Just say "NO" Re: raw string tail escape revisited
Jeff Epler
jepler at unpythonic.net
Sat Aug 9 12:51:16 EDT 2003
Well, one problem is that this is incompatible with all existing
R-strings, which have been in Python for comparative ages. So we'd be
forced to implement then as B'' strings (For Bengt). 16 ways to declare
string literals (single and triple, ' and ", standard, r, u, and ur)
are bad enough, I don't want to add another 8 (single and triple, ' and
", b and ub) to the mix.
$ python -c 'import this' | grep "only one"

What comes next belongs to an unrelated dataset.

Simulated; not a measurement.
{"formula": "CuMg2WO6", "space_group": "P2_1/c", "property": "orbital make-up of the electronic states", "method": {"name": "r²SCAN+U (U = 3 eV on Cu and 3 eV on W), with Löwdin's projections of the states", "program": "our DFT code", "known_error": "In our tests on eleven compounds of Cr to Ni, VASP's U, which acts on other orbitals than our DFT code's, gave the d states 1 to 9 points more of the valence edge, in one made the lowest empty state another band's, and moved the d states' centre up by up to 0.4 eV and the anion's p down by up to 0.6 in the five where those were compared, while another choice of orbitals often changes a share by 10 to 60% of itself."}, "notes": ["Our DFT code projects the states on free atoms' orbitals, made orthogonal by Löwdin's method, and our own script averages over energy, so counts and shares are approximate.", "A shell's centre is the mean energy of the middle 80% of its filled states, over all its element's atoms, and its marks are the means around their 10% and 90% points. Its count includes its share of the bonds, so a formally empty shell has one too.", "What a shell has below the lowest energy that is counted, as in the 2s bands of N, O and F, is left out, so its count can be short.", "Energies are from the valence-band top, and states are counted down to −12 eV. A shell may have gaps between its marks, so its centre is a mean and needn't be a level. Weight in a distant band can pull a mark far out, and the centre too.", "The U lowers the filled states of the shell that it acts on and raises the empty ones, so these figures depend on its size.", "The shares of the highest filled and the lowest empty state are means over any states that are degenerate with them. Those within 0.3 eV can differ, since a flatter band nearby can outweigh that state.", "The rest of the states lies in shells that aren't named, such as most elements' outer s, or in no orbital, as between the atoms. Most metals' empty p shells aren't projected on, so their neighbours' counts and shares take in part of that weight.", "These states are calculated without spin–orbit coupling, which would split W 5d.", "The remaining notes are on the crystal's structure and ground state.", "In our tests on ten oxides and oxychlorides of divalent Cu, the gap in r²SCAN with a U missed measured ones by 0.4 eV on average, and was from 1.0 too narrow to 0.4 too wide.", "r²SCAN+U can choose the wrong magnetic order, or give one to a crystal that really has none."], "caution": "The crystal's structure or ground state is in some doubt; see the notes after the results.", "structure": {"cell": {"a": 4.999, "b": 5.114, "c": 9.562, "beta": 120.17}, "sites": [["Cu", "2a", 0, 0, 0], ["Mg", "4e", 0.2033, 0.0406, 0.7198], ["W", "2d", 0.5, 0, 0.5], ["O", "4e", 0.1455, 0.1908, 0.4628], ["O", "4e", 0.2068, 0.711, 0.3887], ["O", "4e", 0.4473, 0.1214, 0.3003]], "relaxed_in": "r²SCAN+U (U = 3 eV on Cu and 3 eV on W)", "starting_structure": "a calculated one from the Materials Project"}, "values": {"filled_shells": {"Cu 3d": {"electrons_per_atom": 9.2, "centre_eV": -3.3, "lower_mark_eV": -5.4, "upper_mark_eV": -1.3}, "W 5d": {"electrons_per_atom": 2.9, "centre_eV": -4.53, "lower_mark_eV": -5.9, "upper_mark_eV": -2.3}, "O 2p": {"electrons_per_atom": 5.1, "centre_eV": -2.6, "lower_mark_eV": -5.3, "upper_mark_eV": -0.7}}, "shares_within_0.3_eV_of_the_valence_band_top_percent": {"O 2p": 82, "Cu 3d": 14, "W 5d": 1, "the rest": 3}, "shares_within_0.3_eV_of_the_conduction_band_bottom_percent": {"Cu 3d": 57, "O 2p": 26, "W 5d": 10, "the rest": 7}, "shares_of_the_highest_filled_state_percent": {"O 2p": 85, "Cu 3d": 11, "W 5d": 1, "the rest": 2}, "shares_of_the_lowest_empty_state_percent": {"Cu 3d": 56, "O 2p": 23, "W 5d": 13, "the rest": 8}}, "ground_state": {"method": "r²SCAN+U", "program": "our DFT code", "energy_above_hull_meV_per_atom": 85, "magnetic_order": "antiferromagnetic"}, "notes_on_the_results": {"notes": ["The remaining notes are on the crystal's structure and ground state.", "The electrons with a U may settle in several states, and this is the lowest that a search found in this cell."]}, "run_times": {"this_property": ["Our DFT code, r²SCAN+U single point with density of states (40 atoms, 45 k-points, 539-point k-mesh for the density of states, spin-polarised): 3.9 min on 16 vCPUs (AMD EPYC)."]}}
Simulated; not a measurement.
{"fragment": "Rh(PF3)3", "formula": "RhP3F9", "face": "RhAl(110)", "about": "Part of a network of reactions for the thermal atomic layer deposition of RhAl on itself. The slab was cut from the crystal at rev-vdW-DF2's lattice (a = 2.990 Å), and is 6.4 Å thick, with its lowest 50% of atoms held and Al and Rh outermost. In rev-vdW-DF2 it had the lowest surface energy of 8 endings of 5 low-index faces that aren't polar, each in its smallest cell, at chemical potentials midway between those of the film's equilibria with its two neighbouring solids. In rev-vdW-DF2's tests of this slab with Cl, CO and an adatom, a finer k-mesh than the energies' moved an energy of adsorption by up to 0.04 eV (2.3%), a wider cell (where the site was the same) by 0.009 eV (0.5%), and more held layers by 0.06 eV (3.7%), where the percentages are of those energies' mean size.", "method": "Plane-wave PAW DFT. rev-vdW-DF2 made the structures and vibrations, from starts that learned potentials proposed, and r²SCAN+rVV10, optB88-vdW and RPBE are single points on those structures. optB88-vdW is close kin to rev-vdW-DF2, so their agreement shows little, and RPBE has no dispersion, so it binds large fragments too weakly. A star marks what is adsorbed. Each fragment is alone in its cell on a clean face, where a film that grows is crowded and rough. Energies are electronic, with no zero-point energy unless they say so. The slab is Al56Rh56, with its lowest 56 atoms held, in a cell of 1.77 nm² by 25 Å, with a dipole correction. Its k-mesh is 2×2 shifted for structures and 2×2 shifted for energies, which are extrapolated from a Gaussian smearing of 0.2 eV. Each energy had a search for lower electronic states. rev-vdW-DF2's also tested for a magnet, and the other methods have spin only where it found one. Free molecules and solids were relaxed in rev-vdW-DF2 too, in cells and meshes of their own, and each method has one cutoff for them and the slab. Atoms count as bonded within 1.22 times the sum of their covalent radii plus 0.1 Å, and hollows of different stacking aren't told apart.", "search": "The learned potential PET-MAD relaxed 112 starts, which were made by docking it at random sites. It then tried 96 changes to the lowest. Another learned potential relaxed 144 more starts. DFT relaxed 4 of the proposed structures.", "known_errors": ["Against 9 binding energies of H, O and small molecules on Ru, Rh and Ir, derived from measurements, the mean absolute error was 0.33 eV (29% of the mean size) in rev-vdW-DF2, 0.49 (43%) in r²SCAN+rVV10, 0.33 (29%) in optB88-vdW and 0.29 (25%) in RPBE. In rev-vdW-DF2, all of them were too strong. RPBE's error is mostly that of NH₃ and two alkanes, which it binds too weakly or not at all. In rev-vdW-DF2, 7 differences between them of over 0.2 eV (0.61 on average) were 25% off, and 100% had the right sign. So rev-vdW-DF2 missed our pass mark (0.2 eV and 25%, with differences under 50% off and 85% right in sign). Trends between faces are barely tested. No measured case had a halogen, a precursor or a large ligand, or was on Mo or a compound.", "In all 26 whole reactions that were checked against tabulated enthalpies (of metal halides, carbonyls and RuO₄), all four methods put the way from the gaseous precursor to the film too far uphill, by a mean 1.6 to 1.9 eV a molecule (47% to 57% of the mean size). Their spread doesn't show this error, and how it's shared among the steps is unknown.", "A random 75 early fragments were searched again, about three times as hard and from another seed. In rev-vdW-DF2 that found a state over 0.1 eV lower (3% of a mean formation energy) in 6 of them, by at most 0.8 eV. The larger ones among them had had about 50 to 65 starts on PET-MAD, where later ones have 112."], "first_starts_that_became_something_else_on_PET-MAD": {"Rh(PF2)(PF3)2* + F*": 31, "Rh(PF2)2(PF3)* + 2 F*": 17, "Rh(PF2)(PF)(PF3)* + 3 F*": 14, "Rh(PF)(PF3)2* + 2 F*": 5, "others": 11}, "formation_energy_eV": {"reaction": "Rh(solid) + 9 HF(g) + 3 PH3(g) → Rh(PF3)3* + 9 H2(g)", "rev-vdW-DF2": -7.72, "r²SCAN+rVV10": -8.72, "optB88-vdW": -8.22, "RPBE": -5.08, "range": "3.64 eV, 49% of their mean size (1.00 eV without RPBE)", "signs": "agree"}, "in_rev-vdW-DF2": {"bonded": "Rh to 2 Al and 2 Rh", "bonds_to_the_slab_Å": {"Rh1–Al(s)": [2.53, 2.55], "Rh1–Rh(s)": [3.0, 3.02]}, "own_bonds_Å": {"Rh1–P3": 2.21, "F2–P3": 1.59, "P3–F4": 1.59, "P3–F5": 1.59, "Rh1–P7": 2.22, "F6–P7": 1.58, "P7–F8": 1.58, "P7–F9": 1.59, "Rh1–P11": 2.24, "F10–P11": 1.58, "P11–F12": 1.59, "P11–F13": 1.59}, "bader_charge_e": -0.93, "bader_charges_e": {"Rh1": -0.81, "F2": -0.79, "P3": 2.37, "F4": -0.82, "F5": -0.81, "F6": -0.81, "P7": 2.38, "F8": -0.79, "F9": -0.82, "F10": -0.79, "P11": 2.36, "F12": -0.81, "F13": -0.81}, "work_function_eV": {"clean": 5.02, "with_it": 5.28}, "d_band_centre_of_the_bonded_atoms_when_clean_eV": -1.62, "largest_move_of_a_slab_atom_Å": 0.08, "wavenumbers_cm-1": "16 30 34 37 38 48 60 63 70 74 84 114 156 169 174 194 195 202 245 262 277 319 329 340 351 361 372 471 478 492 763 771 783 788 794 801 805 812 844", "structure_Å": "Rh1 0.00 0.00 1.98; F2 -1.44 1.12 4.56; P3 -1.46 1.32 2.99; F4 -3.04 1.22 2.84; F5 -1.32 2.90 3.04; F6 0.96 -2.90 3.23; P7 -0.27 -1.92 3.06; F8 -0.63 -1.79 4.59; F9 -1.36 -3.03 2.71; F10 1.72 0.52 4.66; P11 1.83 0.68 3.09; F12 2.35 2.17 3.09; F13 3.23 -0.05 2.93; Al(s) 1.20 0.89 -0.06; Al(s) -1.31 -0.88 -0.02; Rh(s) -1.28 1.74 -0.13; Rh(s) 1.18 -1.75 -0.15"}, "run_times": ["a search for a fragment's poses with the learned potential PET-MAD (125 atoms): 857 s on 16 vCPUs (AMD EPYC).", "relaxations with a learned potential, and not DFT (125 atoms): 44 s on one shared H100.", "rev-vdW-DF2 relaxation of a slab, 5 runs (112 to 125 atoms): 67 to 419 s each on 16 vCPUs (AMD EPYC).", "rev-vdW-DF2 single point on a slab, with a search for lower electronic states, 3 runs (112 to 125 atoms): 44 to 496 s each on 16 vCPUs (AMD EPYC).", "r²SCAN+rVV10 single point on a slab, with a search for lower electronic states, 2 runs (112 to 125 atoms): 207 to 890 s each on 16 vCPUs (AMD EPYC, Intel Xeon).", "optB88-vdW single point on a slab, with a search for lower electronic states, 2 runs (112 to 125 atoms): 40 to 58 s each on 16 vCPUs (AMD EPYC).", "RPBE single point on a slab, with a search for lower electronic states, 2 runs (112 to 125 atoms): 45 to 74 s each on 16 vCPUs (AMD EPYC, Intel Xeon).", "rev-vdW-DF2 force constants of an adsorbate by finite differences in the DFT code, 3 runs (125 atoms): 611 to 2,217 s each on 16 vCPUs (AMD EPYC, Intel Xeon)."]}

Secondly, the price in the tokenizer for an R-string vs a regular string is
essentially zero, since after the leading r, u or ur is parsed, the
regular rule for parsing any string is used. Your rule will require
near-duplication of a 60-line segment of Parser/tokenizer.c and a new
function similar to PyString_DecodeEscape, probably another 60 lines of
C.
Finally, I'm not convinced that your description that triple-quotes and
quote-stuffing work well together. RIght now, if the parser sees
R'''' # dumb way to do "'"
it'll still be in the midst of parsing a triple-quoted raw string. How
will you be able to write a B''' string that begins with a ' if this
rule is followed? So there must be strings that you can't write with
B-quoting, just like there are strings you can't write with R-quoting
(but this time the problem is with strings that start with quotes
instead of ending with backslashes).